Texas Astronomers Revive Idea For 'Ultimately Large Telescope' On the Moon

A group of astronomers from The University of Texas at Austin has revived an idea shelved by NASA to build a lunar liquid-mirror telescope on the moon to study the first stars in the universe. "The team, led by NASA Hubble Fellow Anna Schauer, will publish their results in an upcoming issue of The Astrophysical Journal," reports Phys.Org. From the report: These first stars formed about 13 billion years ago. They are unique, born out of a mix of hydrogen and helium gasses, and likely tens or 100 times larger than the Sun. New calculations by Schauer show that a previously proposed facility, a liquid mirror telescope that would operate from the surface of the Moon, could study these stars.

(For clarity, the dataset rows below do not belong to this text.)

DFT results

We ran HSEsol+SOC on Ga4PAs2Sb [R3m] (remark: doubtful: the gap is so narrow that the bands may be crossed or inverted) and found that its calculated smallest direct gap is 0.094 eV.

We ran vdW-DF-C09 on SnGeSTe [R3m] (+2.4% biaxial strain in the (0001) plane, other dimensions held) and found that its calculated smallest direct gap is 0.316 eV.

When GaAl4As3Sb2 [R3m] is calculated with LAK, the calculated smallest direct gap is 1.230 eV.

We ran WC on InNbO4 [#216] and found that its calculated smallest direct gap is 4.424 eV.

We ran optB88-vdW on ordered Cs0.5Rb0.5Se [#26] and found that its calculated smallest direct gap is 1.191 eV.

When ZnV2O6 [#5] (biaxially strained by +1.5% in the (100) plane) is calculated with B3LYP, the calculated smallest direct gap is 4.439 eV. Experimentally, unstrained ZnV2O6 (C2/m) has a smallest direct gap of 2.6 eV (powder, diffuse reflectance).

We ran PBE0 on Al2Ga2NAs3 [#8] and found that its calculated smallest direct gap is 0.929 eV.

We ran WC on zincblende AlP [#216] (biaxially strained by -1.5% in the (111) plane) and found that its calculated smallest direct gap is 3.112 eV. Measurements on unstrained AlP (F-43m) find a smallest direct gap of 3.6 eV (298 K).

When RbScGeCl6 [#149] (biaxially strained by -2.25% in the (10-10) plane) is calculated with HSE, the calculated smallest direct gap is 4.434 eV, the energy relative to the unstrained cell is 1.550 meV/atom and the mean in-plane stress, positive in tension is -0.353 GPa.

We ran mBJ on ordered Mg0.5Hg0.5S [#26] and found that its calculated smallest direct gap is 2.311 eV.

We ran DFT-LDA on PbTi2SnO6 [#38] ((001) in-plane biaxial strain of +3.6%, no out-of-plane cell relaxation) and found that its calculated smallest direct gap is 1.237 eV.

We ran DFT-LDA on CsRbPb2STe2 [#8] (+3.6% shear deformation between [001] and [010]) and found that its calculated smallest direct gap is 1.266 eV.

First-principles data

r²SCAN run on Rh4Sn3P (Pm) finished: minimum rhodium–phosphorus bond distance d_min = 2.32 Å, minimum rhodium–tin bond distance d_min = 2.56 Å
r²SCAN run on CaAcTcN4 (P2_1/m) finished: formation energy per atom = -0.98 eV atom⁻¹
r2SCAN+U run on Ba2LuWO6 (R-3m) finished: minimum tungsten–oxygen bond distance d_min = 1.98 Å, minimum lutetium–oxygen bond distance d_min = 2.19 Å, minimum barium–oxygen bond distance d_min = 2.92 Å
r2SCAN+rVV10 shifted to the HSE06 gap run on CsNdHgSe3 (Cmcm) finished: zero-frequency electronic refractive index = 2.44, high-frequency dielectric constant = 5.96, refractive index at 589 nm = 2.67, birefringence in the long-wavelength limit = 0.182, Δn at 589 nm = 0.251, direct absorption onset at α = 1 μm⁻¹ = 2.38 eV
r²SCAN run on Pd3CuAl (Cmcm) finished: palladium 4d density of states at the Fermi energy per eV per palladium atom = 0.19, copper 3d density of states at the Fermi energy per eV per copper atom = 0.12, aluminum 3p density of states at the Fermi energy per eV per aluminum atom = 0.30
r2SCAN+rVV10 run on C12H12CoN2O6V2 (P-1) finished: formation energy per atom = -0.60 eV atom⁻¹
r2SCAN+U run on KIn2NpI6 (R3) finished: Np magnetic moment = 3.87 μB
r²SCAN run on Y4PdS3 (Cmmm) finished: mean Bader effective charge QB of Y = 1.75 e, mean Bader effective charge QB of Pd = -2.01 e, mean Bader effective charge QB of S = -1.66 e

Calculated properties

According to HSE06 + spin-orbit coupling, electrons in Cd2SnO4 in Pbam has a Seebeck coefficient at 600 K (doping 1e+18 per cm³) of -380 μV/K, a Seebeck coefficient at 600 K (doping 1e+19 per cm³) of -192 μV/K and a Seebeck coefficient at 600 K (doping 1e+20 per cm³) of -60 μV/K.
According to r²SCAN+U, Ba<sub>2</sub>CrMoO<sub>6</sub> in I4/mmm, #139 has a rms displacement at 298 K (O, c) of 0.074 Å and a rms displacement at 298 K (O, perpendicular to c) of 0.075 Å.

Calculated properties

an O vacancy in amorphous Ga-Zn oxide (Ga:Zn = 1:5), 150-atom sample no. 6, Fermi level at the conduction band minimum, against ½O2 by HISS (remark: a learned potential made the glass; not checked against measurements) => lowest defect formation energy over all sites, charge state 0 3.11 eV
cubic GaP, As incorporated on the Ga sublattice by r²SCAN with HSE06 band edges => E_ZPL (electron capture, initial charge +1) 1.17 eV, Franck–Condon relaxation energy on electron trapping by the +1 charge state 0.25 eV, mean energy of the phonons coupled to electron capture by a center of charge +1 36 meV, lower-bound Huang-Rhys factor for capture of an electron by the defect with charge +1 7.0, classical barrier for electron capture by multiphonon emission at a center of charge +1 0.82 eV, luminescence band width at room temperature for capture of an electron by the defect with charge +1 0.29 eV
N-Si2 dangling bond near the polar Al0.25Ga0.75N/Si3N4 interfaces, 3.3 Å into the amorphous Si3N4 from interface 2, the N face, (000-1), of Al0.25Ga0.75N against Si3N4, total charge +1, reaction: N-H + H on an anion → bare N + H2 by DFT-r2SCAN (remark: one path at one site in one model; the end differs between HSE06 and r2SCAN; a lower spin state wasn't relaxed; only H's modes are counted; not checked against measurements) => zero-point energy contribution to the forward reaction barrier for hydrogen (¹H) -0.341 eV, zero-point vibrational energy (ZPVE) correction to the forward barrier height, deuterium case -0.241 eV, ΔE_ZPE,rev (H) -0.126 eV, zero-point energy correction to the reverse barrier for deuterium -0.089 eV, reaction ZPE change, products minus reactants, with ¹H -0.215 eV, zero-point energy correction to the reaction energy, with deuterium -0.152 eV
a-In–Ga–Zn–O with cation ratio In:Ga:Zn = 2:1:2, Zn atom (bonded to 4 O; 3.82 Å from the defect) at an O vacancy (charge +2; the missing O was bonded to 1 In and 3 Zn; nearest metals Zn at 1.8 Å, Zn at 2.7 Å, In at 3.1 Å, Zn at 3.5 Å and Ga at 3.6 Å) by DFT-r2SCAN (remark: not checked against measurements; a learned potential made the glass; includes a lasting rearrangement of the glass; without the cell's charged background, about 0.2 eV higher per unit of positive charge; with the core hole its sign may differ) => initial-state ΔBE(Zn 1s) vs. the Zn mean in the defect-free film -0.28 eV, ΔEB(Zn 1s, initial state) with respect to the same site in the defect-free cell -0.77 eV
clean (111) surface of platinum, one impact of a neutral 6.8 eV Xe atom, incident at 45° from the normal, on a line that passes 0.92 Å from Pt at the top and 1.05 Å from Pt at the top, slab at 0 K by r²SCAN molecular dynamics (remark: one trajectory, not a mean) => maximum depth d_max of Xe below the topmost host atom (negative above it) -1.95 angstrom, minimum projectile–Pt separation during the impact 2.12 angstrom, maximum Pt recoil energy in the slab 2.25 eV
substrate-free ZrO2 film 5 cation layers thick, cut parallel to the (101) plane of the tetragonal P42/nmc crystal, indexed on a 3.6 × 3.6 × 5.2 Å cell, with 3 NH3 taken up on each face per 45 Å² cell by one-shot HSE06 on r²SCAN+rVV10 orbitals and geometries (remark: not checked against measurements; it may have no barrier to the lower form; sensitive to the arrangement of H; only metastable) => ionization potential change ΔI compared with the bare slab (bulk valence band top to vacuum level, both faces averaged) -2.03 eV
reaction Ir(cyclo[CCH2CH2CHCHCH2CH2CH])(Cp)* → Ir(Cp)* + cyclo[CCH2CH2CHCHCH2CH2CH]* on Ir(111) by rev-vdW-DF2 (remark: this method missed its lab check; no saddle was found on the path) => activation energy along the proposed path, from the adsorbed reactant 1.39 eV
pair of neutral Fe and In atoms in vacuum, lowest electronic state found, relative to the separate atoms by scalar-relativistic Hartree-Fock (remark: not checked against measurements) => V(r = 2.2 Å) 1.787 eV, V(r = 2.4 Å) 0.730 eV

{"compound": "Cd2Hg4Zn6Te3Se9", "space_group": "Fmm2", "method": "DFT (PBEsol)", "ΔH_mix relative to CdHg2Zn3Se6 (Pmm2) and CdHg2Zn3Te6 (Pmm2) [meV atom⁻¹]": 8.657}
First-principles data

When Cr2 Mg1 S4 (space group Fd-3m) (start: r²SCAN) is calculated with DFT (r²SCAN), the band gap of the r2SCAN run from which G0W0 starts is 1.71 eV.
When Mo1 O3 Y1 (space group Pnma) (start: r²SCAN) is calculated with DFT (r²SCAN), the band gap of the r2SCAN run from which G0W0 starts is 1.69 eV.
[r²SCAN] barium silver antimonide BaAgSb (P6̄m2, hexagonal): volume = 32.1 Å³/atom [lab value: BaAgSb (P63/mmc): volume = 30.99 Å³/atom (diffraction)]
[r²SCAN] CoMn2NbO6 (R3): volume = 10.8 Å³/atom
First-principles data

Task: estimate the PET-OMAD-S (machine-learned potential) result for MoTi3Si2Ge2 (space group Pmm2).
Answer: V/N 15 A^3/atom

Q: What does DFT (PBE) give for Ag2PdSn (space group Pm) ([100] axis strained uniaxially by -0.8%)?
A: The V/N is 18 A^3/atom.

Task: estimate the DFT (r2SCAN) result for VRu2IrO8 (space group Imm2) (under 10 GPa).
Answer: V/N 10 A^3/atom

Q: What does DFT (PBEsol) give for In3Ga3PAs5 (space group Pmm2) (+1.5% uniaxial strain along [001])?
A: The V/N is 25 A^3/atom.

{"formula": "EuCo4P3", "sg": "P4/mmm", "case": "on the lattice of EuCu4P3", "xc": "optPBE-vdW", "near-Fermi-level density of states (DOS, window half-width ≈ 0.2 eV) [states/eV per atom]": 1.121, "spin polarization ratio near the Fermi energy [%]": 49.00, "largest on-site spin moment [Bohr magnetons]": 6.466}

Proposed in 2008 by a team led by Roger Angel of The University of Arizona, this facility was called the Lunar Liquid-Mirror Telescope (LLMT). NASA had done an analysis on this proposed facility a decade ago, but decided not to pursue the project. According to Niv Drory, a senior research scientist with UT Austin's McDonald Observatory, the supporting science on the earliest stars did not exist at that point. "This telescope is perfect for that problem," he said. The proposed lunar liquid-mirror telescope, which Schauer has nicknamed the "Ultimately Large Telescope," would have a mirror 100 meters in diameter. It would operate autonomously from the lunar surface, receiving power from a solar power collection station on the Moon, and relaying data to satellite in lunar orbit. Rather than coated glass, the telescope's mirror would be made of liquid, as it's lighter, and thus cheaper, to transport to the Moon. The telescope's mirror would be a spinning vat of liquid, topped by a metallic -- and thus reflective -- liquid. (Previous liquid mirror telescopes have used mercury.) The vat would spin continuously, to keep the surface of the liquid in the correct paraboloid shape to work as a mirror. The telescope would be stationary, situated inside a crater at the Moon's north or south pole. To study the first stars, it would stare at the same patch of sky continuously, to collect as much light from them as possible. The team is proposing that the astronomical community revisit the shelved plan for a lunar liquid-mirror telescope, as a way to study these first stars in the universe.